Mr. Hikind told the BBC that preventing terrorist attacks "is an even more compelling governmental interest" than education, making it therefore acceptable to factor race and ethnicity into what he called "terrorist profiling." A former New York City police commissioner, Howard Safir, the columnist Clarence Page, and the American-Arab Anti-Discrimination Committee all have written or said that they agree with Mr. Hikind.
So do I, but with a caveat: While permitting racial and ethnic externals to be factored into snap decisions is a clear common-sense imperative, the ultimate goal is to know a person's world view. As I put it in 2004, "Islamism ... prompts Islamist terrorism, not speaking Arabic."
For now, however, the Hikind bill does a great public service by establishing the legitimacy of profiling. It urgently needs to be passed.
Sep. 25, 2006 update: I follow the activitie of the star detective at "Kamil Pasha, NYPD's Undercover Agent to the Islamists."
Apr. 3, 2008 update: For another example of the police profiling, see Erica Blake, "'The Trainer' begins terror trial testimony: U.S. informant describes making contacts," Toledo Blade.
Feb. 25, 2009 update: A parallel instance of investigating mosques has been announced in Los Angeles with the arrest of Ahmadullah Sais Niazi, 34. For one account, see "Bail Set for Man Arrested by Terrorism Task Force."
Shamiur Rahman, alleged former NYPC informant.
Oct. 23, 2012 update: In its continuing effort to discredit NYPD counterterrorism efforts, the Associated Press dug up Shamiur Rahman, a 19-year-old American of Bengali descent who served it as a paid informant.

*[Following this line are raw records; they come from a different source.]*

| crystal | method | smallest bond length between Si of the adsorbate and Ti of the surface [Å] | smallest bond length between Cl of the adsorbate and Ti of the surface [Å] | smallest bond length between I of the adsorbate and Ti of the surface [Å] | longest chlorine-silicon bond length in the adsorbate [Å] | length of the Si–I bond in the adsorbed state [Å] |
|---|---|---|---|---|---|---|
| SiCl<sub>2</sub>I(ads) on the mixed Si–Ti termination of C54-TiSi<sub>2</sub>(131) (unit cell edges a < b < c) | rev-vdW-DF2 | 2.53 | 2.40 | 2.82 | 2.38 | 2.79 |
Calculated properties

With HSE06, we obtain for Gd₃Ag₃Si₂Ge (P-62m) a magnetic moment of 2.35 μ_B/atom.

We ran r²SCAN+rVV10 on Ra3SrTi4O12 in I4mm and found that its formation enthalpy is -3.4 eV atom⁻¹.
Simulation summary

BEEF-vdW run on anhydrite-type NaClO4, compare: mixture (remark: relaxed again to a volume 9% larger than its try's) finished: BEEF-vdW formation energy = -0.537 eV per atom, σ(ΔE_f) over the BEEF-vdW ensemble = 0.102 eV per atom, ensemble spread of the energy of decomposition into competing phases = 81 meV atom⁻¹, fraction of ensemble samples in which its formation from the competing phases is energetically favourable = 1 %; vs lab value: formation enthalpy = -378 kJ/mol
BEEF-vdW run on AlZn2Ta (P4/mmm), compare: mixture finished: BEEF-vdW formation energy = -0.148 eV per atom, σ(ΔE_f) over the BEEF-vdW ensemble = 0.042 eV per atom, ensemble spread of the energy of decomposition into competing phases = 27 meV atom⁻¹, fraction of ensemble samples in which its formation from the competing phases is energetically favourable = 7 %
BEEF-vdW run on AlCo4Fe (C2/m), compare: mixture finished: BEEF-vdW formation energy = -0.159 eV per atom, σ(ΔE_f) over the BEEF-vdW ensemble = 0.020 eV per atom, ensemble spread of the energy of decomposition into competing phases = 12 meV atom⁻¹, fraction of ensemble samples in which its formation from the competing phases is energetically favourable = 0.00 %
BEEF-vdW run on Mg2Na3SbS6 (C2/m), compare: mixture finished: BEEF-vdW formation energy = -1.047 eV per atom, σ(ΔE_f) over the BEEF-vdW ensemble = 0.146 eV per atom, ensemble spread of the energy of decomposition into competing phases = 18 meV atom⁻¹, fraction of ensemble samples in which its formation from the competing phases is energetically favourable = 66 %
BEEF-vdW run on AlHo4Se2 (Cmcm), compare: mixture finished: BEEF-vdW formation energy = -1.038 eV per atom, σ(ΔE_f) over the BEEF-vdW ensemble = 0.122 eV per atom, ensemble spread of the energy of decomposition into competing phases = 26 meV atom⁻¹, fraction of ensemble samples in which its formation from the competing phases is energetically favourable = 2 %
BEEF-vdW run on ZnTi3C2 (P6_3/mmc), compare: mixture finished: BEEF-vdW formation energy = -0.660 eV per atom, σ(ΔE_f) over the BEEF-vdW ensemble = 0.137 eV per atom, ensemble spread of the energy of decomposition into competing phases = 18 meV atom⁻¹, fraction of ensemble samples in which its formation from the competing phases is energetically favourable = 36 %
BEEF-vdW run on Ca3V2O8 (C2/m), compare: elements finished: BEEF-vdW formation energy = -2.889 eV per atom, σ(ΔE_f) over the BEEF-vdW ensemble = 0.265 eV per atom; vs lab value: Ca3V2O8 (R3c): formation enthalpy = -3780 kJ/mol (298 K, thermochemical tables)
DFT results

## trigonal BaGaGeH (No. 156)
HISS+SOC results
calculated band gap: 1.0 eV

## MgGa (P-6m2), (11-20) surface, 7.9 Å film
HSE12 results
calculated band gap: 0.0 eV

## monoclinic FePSe (No. 14)
mBJ results
calculated band gap: 0.5 eV

## SrH2S2 (P-3m1), sheet, 2 layers
HSEsol results
calculated band gap: 4.8 eV

## monoclinic ZrTi₂Nb₆ (No. 12), (001)-oriented surface, 14.0 Å film
HSE results
calculated band gap: 0.0 eV

## orthorhombic VCr (No. 65), (010)-oriented surface, 6.2 Å film
r²SCAN results
calculated band gap: 0.0 eV

## trigonal InSnSb (No. 156), (112̄0)-oriented surface, 8.6 Å film
HSE results
calculated band gap: 0.0 eV

## ZrPd2Zn2 (P4/mbm), (100) surface, 11.0 Å film
r2SCAN+SOC results
calculated band gap: 0.0 eV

Crystal  Symmetry  Functional  Density of states within about 0.2 eV of the Fermi level [states/eV per atom]  Mean Fermi velocity [10⁵ m/s]
Sc₂HfIn  P4/mmm  r2SCAN+SOC  0.904  3.333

First-principles data

the (001) Cl6 Hg3 S2 Zr1 surface (space group P2_1/c) (Hg termination above SCl, from the bulk band edges) was studied in r²SCAN+rVV10, where its electron affinity equals 4.10 eV.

According to Adam Goldman and Matt Apuzzo, he
has now denounced his work as an informant, said police told him to embrace a strategy called "create and capture." He said it involved creating a conversation about jihad or terrorism, then capturing the response to send to the NYPD. For his work, he earned as much as $1,000 a month and goodwill from the police after a string of minor marijuana arrests. ... Rahman said he received little training and spied on "everything and anyone." He took pictures inside the many mosques he visited and eavesdropped on imams.
Apr. 15, 2021 update: "The 'Herald Square Bomber' Who Wasn't" reads the title of a major New York Times Magazineinvestigation by Rozina Ali. "After 9/11, U.S. authorities used informants to secure hundreds of terror convictions," it claims, and thereby helped "create plots where none existed."